Descended from Chitimacha and Choctaw artisans, Sarah Sense employs family basket-making knowledge to dynamically woven photo collages on view at Silverstein Gallery in Chelsea. Colonial documents, maps and her own contemporary landscape photographs are the material from which Sense weaves patterns inspired by specific baskets created by Chitimacha makers that were once part of the dispersed McIlhenny family’s collection, now housed in the Montclair Art Museum, Brooklyn Museum of Art and Worcester Art Museum. The trauma represented by these baskets – produced for collectors as Chitimacha land was continually encroached upon and the community threatened – is not their end message, however. Rather Sense explains that she intends her work as a healing gesture pointing to time’s cyclical nature. (On view through Nov 23rd.)

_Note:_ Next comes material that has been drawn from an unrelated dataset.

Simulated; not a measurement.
{"formula": "BaFeAsO", "space_group": "P4/nmm", "property": "lattice thermal conductivity", "of": {"temperature_K": 300}, "method": {"name": "harmonic phonons by finite displacements in r²SCAN", "program": "Our DFT code for the forces and phonopy 4.13 for the interpolation, with our own scripts for the force constants and sums", "known_error": "In our tests of r²SCAN, 11 of 136 crystals with a measured structure had an imaginary mode, and in 7 crystals whose lowest mode was at 20i to 73i cm⁻¹, VASP's lay within 9 cm⁻¹ of it."}, "notes": ["Its magnetic state has less symmetry than its space group, as has any distortion that comes with it, which can split modes, and where it makes two kinds of one named point, the softer is listed.", "The electrons are smeared by 0.15 eV, which weakens any anomaly that comes from the Fermi surface.", "The k-points can move a metal's low modes far: in our tests a denser mesh raised one by half in one metal, and made a large imaginary one real in another.", "The remaining notes are on the crystal's structure and ground state.", "In square sheets of Fe in tetrahedra, r²SCAN gives moments that are too large, and often a gap. Real crystals with such sheets are mostly metals, with smaller moments or, as in FeSe and LiFeAs, no magnetic order.", "r²SCAN can give a metal moments that are too large, or that the real one lacks, and can choose the wrong order."], "structure": {"origin_choice": 2, "cell": {"a": 4.178, "c": 10.328}, "sites": [["Ba", "2c", 0.25, 0.25, 0.3687], ["Fe", "2a", 0.75, 0.25, 0], ["As", "2c", 0.25, 0.25, 0.8785], ["O", "2b", 0.75, 0.25, 0.5]], "relaxed_in": "r²SCAN", "starting_structure": "a calculated one from the Open Quantum Materials Database"}, "values": {"conductivity_W_per_m_K": null}, "ground_state": {"method": "r²SCAN", "program": "our DFT code", "energy_above_hull_meV_per_atom": 289, "magnetic_order": "ferrimagnetic"}, "notes_on_the_results": {"notes": ["No conductivity was calculated, since the Boltzmann equation needs every phonon to be real.", "There are imaginary modes at 2 of the 6 wavevectors that were calculated. The lowest calculated mode is 29i cm⁻¹ at X. It has 89% of its kinetic energy on Ba and 11% on O, and moves the atoms mostly perpendicular to c. So in r²SCAN the crystal would distort at 0 K, but that functional can invent such a mode in a magnetic metal. In our test it gave a stable ferromagnet (hcp Co) a mode of about 250i cm⁻¹ in two codes, where PBEsol has a real one at 266 cm⁻¹. The interpolation between the waves goes down to 48i cm⁻¹, which may be its own error."]}, "run_times": {"this_property": ["Our DFT code, r²SCAN single point (8 atoms, 576 k-points, spin-polarised): 93 s on 4 vCPUs (Intel Xeon).", "Our DFT code, r²SCAN single point, 60 runs (spin-polarised): from 42 s (8 atoms, 1,536 k-points) to 7.1 min (16 atoms, 768 k-points) on 16 vCPUs, summing to 3.1 h.", "phonopy, phonon spectrum and thermal properties from given force constants (8 atoms): 2 s on 4 vCPUs (AMD EPYC).", "phonopy, phonon density of states from given force constants (8 atoms): 1 s on 4 vCPUs (AMD EPYC).", "Together these used 50 vCPU-hours."]}}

Olafur Eliasson at Tanya Bonakdar Gallery
From his legendary 2003 installation of a sun in the Tate Modern (made with a semi-circle of lights and a mirror) to more intimate light environments and sculptures of colored glass, Olafur Eliasson creates transformative artworks using deceptively simple means. The centerpiece of the artist’s latest solo exhibition at Tanya Bonakdar Gallery in Chelsea, ‘Your psychoacoustic light ensemble,’ challenges viewers to rethink how we perceive color, light and other natural phenomena while this time including sound. In the gallery’s darkened central room, low frequency vibrations can be heard, felt and seen as projected lights respond to the sound waves. Inviting us to sit and be immersed in the various stimuli, Eliasson describes our experience as ‘seeing ourselves hearing.’ (On view through Dec 19th).
Martha Jackson Jarvis at Susan Inglett Gallery
With their lively, textured surfaces and bold striped patterns, Martha Jackson Jarvis’ large abstract paintings have a strong presence at Chelsea’s Inglett Gallery, but it’s their relationship to the artist’s family history that is most remarkable. Inspired by research into her great-great-great-great grandfather’s service in the Revolutionary War as a free Black militiaman, Jackson Jarvis juxtaposes lines with abstraction to contrast straight paths of travel with the difficulties of navigating the landscape. Circular forms point to abundant life, waving pieces of material suggest topography and lush colors juxtaposed with darker tones speak to the rich variety of the natural world. (On view through Nov 30th).
Cameron Welch at Yossi Milo Gallery
Cameron Welch’s mosaics at Yossi Milo Gallery pack a punch with their energetic collage-like mix of contemporary and historic imagery. Here, Orpheus, the hero of Greek mythology who unsuccessfully descended into the underworld to bring back his wife Eurydice, holds the musical instrument with which he could charm both living and dead. Crafted in ceramic, glass, marble and stone and enhanced with oil and acrylic paint, the artwork not only rethinks a mythological figure but melds ancient and contemporary material tradition. (On view in Chelsea through Nov 9th).
Carrie Mae Weems at Gladstone Gallery
In an interview accompanying her recent show at the Smithsonian American Art Museum, iconic photographer and artist Carrie Mae Weems said, “I know that I will be living with injustice for the rest of my life,” before going on to express her determination to advocate for change as it is currently needed. Her 7-part video ‘Cyclorama: The Shape of Things,’ now on view at Gladstone Gallery after several museum appearances, combines vintage film of circus acts, footage from Amy Cooper’s notorious 2020 Central Park phone call, and scenes from the January 6th insurrection with shots of methodically moving contemporary dancers and more in a collage of imagery that ranges from beautiful to horrifying. Projected on a circular screen like a 19th century narrative painting accompanied by changing lights and sound, Weems immerses us in the present moment, amplifying and clarifying the conversations and conflicts of the day. (On view at Gladstone Gallery through Nov 9th).